British playwright Peter Shaffer, whose award-winning hits included Equus and Amadeus, has died. He was 90.

Shaffer’s agent, Rupert Lord, said the playwright died on Monday while on a visit to southwest Ireland with friends and family.

Born in Liverpool in 1926, Shaffer made his London and New York stage debut in 1958 with simmering domestic drama Five Finger Exercise, directed by John Gielgud. He had a huge hit in 1964 with The Royal Hunt of the Sun, a spectacular imagining of the Spanish conquest of Peru that was staged by Britain’s newly founded National Theatre.

Shaffer went on to write many of his plays for the National, from where they often moved on to commercial West End runs and Broadway.

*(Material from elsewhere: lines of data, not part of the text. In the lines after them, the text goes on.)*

| 3.95 | 0.64 | 1.03 | 0.90 | 1.02 | 0.39 | 0 | 0.84 | 0 | 2.55 | 1.87 |
| 4.05 | 0.49 | 1.59 | 0.79 | 1.07 | 1.10 | 0 | 0.77 | 0 | 0.63 | 1.04 |
| 4.15 | 0.58 | 1.66 | 1.09 | 1.44 | 1.93 | 0 | 0.35 | 0 | 0.11 | 0.59 |
| 4.25 | 0.73 | 1.49 | 1.53 | 1.86 | 1.48 | 0 | 0.09 | 0 | 0.12 | 1.08 |
| 4.35 | 0.94 | 0.94 | 1.45 | 1.80 | 1.39 | 0 | 0.05 | 0 | 0.43 | 1.55 |
| 4.45 | 1.03 | 0.71 | 0.86 | 1.19 | 2.10 | 0 | 0.17 | 0.05 | 0.90 | 1.36 |
| 4.55 | 0.81 | 0.90 | 0.98 | 0.65 | 1.12 | 0 | 0.32 | 0.43 | 1.58 | 0.82 |
| 4.65 | 0.71 | 0.90 | 1.21 | 0.51 | 0.42 | 0 | 0.34 | 2.38 | 2.17 | 0.84 |
| 4.75 | 1.01 | 0.75 | 1.19 | 0.75 | 1.83 | 0 | 0.27 | 6.52 | 1.86 | 1.46 |
| 4.85 | 1.38 | 0.73 | 0.99 | 0.93 | 2.83 | 0.01 | 0.47 | 6.74 | 1.20 | 1.50 |
| 4.95 | 1.50 | 1.02 | 0.78 | 0.79 | 1.13 | 0.07 | 0.85 | 3.37 | 0.75 | 0.77 |
| 5.05 | 1.48 | 1.25 | 0.60 | 0.66 | 0.19 | 0.40 | 1.10 | 0.70 | 0.80 | 0.61 |
| 5.15 | 1.33 | 1.28 | 0.71 | 0.62 | 0.04 | 0.84 | 0.90 | 0.33 | 0.94 | 1.16 |
| 5.25 | 1.16 | 1.24 | 0.97 | 0.54 | 0.44 | 0.82 | 0.67 | 1.94 | 0.93 | 1.41 |
| 5.35 | 1.18 | 1.02 | 1.20 | 0.57 | 1.78 | 0.93 | 0.67 | 4.88 | 0.92 | 1.66 |
| 5.45 | 1.19 | 0.89 | 1.29 | 0.69 | 2.12 | 1.01 | 0.75 | 6.11 | 0.76 | 1.43 |
| 5.55 | 0.97 | 0.90 | 1.22 | 0.85 | 1.18 | 1.26 | 0.76 | 2.83 | 0.33 | 0.82 |
| 5.65 | 0.88 | 1.00 | 1.02 | 0.96 | 0.93 | 1.51 | 0.64 | 2.33 | 0.05 | 0.55 |
| 5.75 | 1.06 | 1.08 | 0.68 | 1.04 | 1.67 | 1.83 | 0.68 | 4.63 | 0.01 | 1.06 |
| 5.85 | 1.06 | 0.86 | 0.46 | 1.08 | 1.58 | 0.90 | 0.87 | 4.76 | 0.09 | 1.03 |
| 5.95 | 0.87 | 0.69 | 0.40 | 1.07 | 0.70 | 0.80 | 1.32 | 1.80 | 0.46 | 0.78 |

At 600 K:

| r (Å) | O–O | O–P | O–Ca | O–Cu | P–P | P–Ca | P–Cu | Ca–Ca | Ca–Cu | Cu–Cu |
| --- | --- | --- | --- | --- | --- | --- | --- | --- | --- | --- |
| 1.45 | 0 | 3.89 | 0 | 0 | 0 | 0 | 0 | 0 | 0 | 0 |
| 1.55 | 0 | 18.73 | 0 | 0 | 0 | 0 | 0 | 0 | 0 | 0 |
| 1.65 | 0 | 2.22 | 0 | 0 | 0 | 0 | 0 | 0 | 0 | 0 |
| 1.75 | 0 | 0.02 | 0 | 0.20 | 0 | 0 | 0 | 0 | 0 | 0 |
| 1.85 | 0 | 0 | 0 | 3.36 | 0 | 0 | 0 | 0 | 0 | 0 |
| 1.95 | 0 | 0 | 0 | 6.74 | 0 | 0 | 0 | 0 | 0 | 0 |
| 2.05 | 0 | 0 | 0.06 | 3.79 | 0 | 0 | 0 | 0 | 0 | 0 |
| 2.15 | 0 | 0 | 0.93 | 1.19 | 0 | 0 | 0 | 0 | 0 | 0 |
| 2.25 | 0.02 | 0 | 3.80 | 0.49 | 0 | 0 | 0 | 0 | 0 | 0 |
| 2.35 | 0.48 | 0 | 5.02 | 0.35 | 0 | 0 | 0 | 0 | 0 | 0 |
| 2.45 | 2.66 | 0 | 3.51 | 0.31 | 0 | 0 | 0 | 0 | 0 | 0 |
| 2.55 | 3.51 | 0 | 2.04 | 0.29 | 0 | 0 | 0 | 0 | 0 | 0 |
| 2.65 | 1.96 | 0.02 | 1.05 | 0.30 | 0 | 0 | 0.07 | 0 | 0 | 0 |
| 2.75 | 1.49 | 0.12 | 0.65 | 0.34 | 0 | 0.09 | 0.39 | 0 | 0 | 0.03 |
| 2.85 | 1.50 | 0.35 | 0.36 | 0.42 | 0 | 0.77 | 1.16 | 0 | 0 | 0.31 |
| 2.95 | 1.33 | 0.55 | 0.23 | 0.53 | 0 | 3.43 | 3.09 | 0 | 0.01 | 1.01 |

For much of his long career Shaffer achieved the often-elusive goal of combining commercial and critical success, writing thoughtful, cleverly crafted plays that became box-office hits in London and New York.

In 1965, the National Theatre staged Shaffer’s farce Black Comedy with a cast including Maggie Smith and Derek Jacobi.

His 1973 play Equus, about a troubled stable boy who inexplicably blinds horses, won a Tony Award for best play and was filmed in 1977 by director Sidney Lumet with Peter Firth as the boy and Richard Burton as a psychiatrist who tries to help him.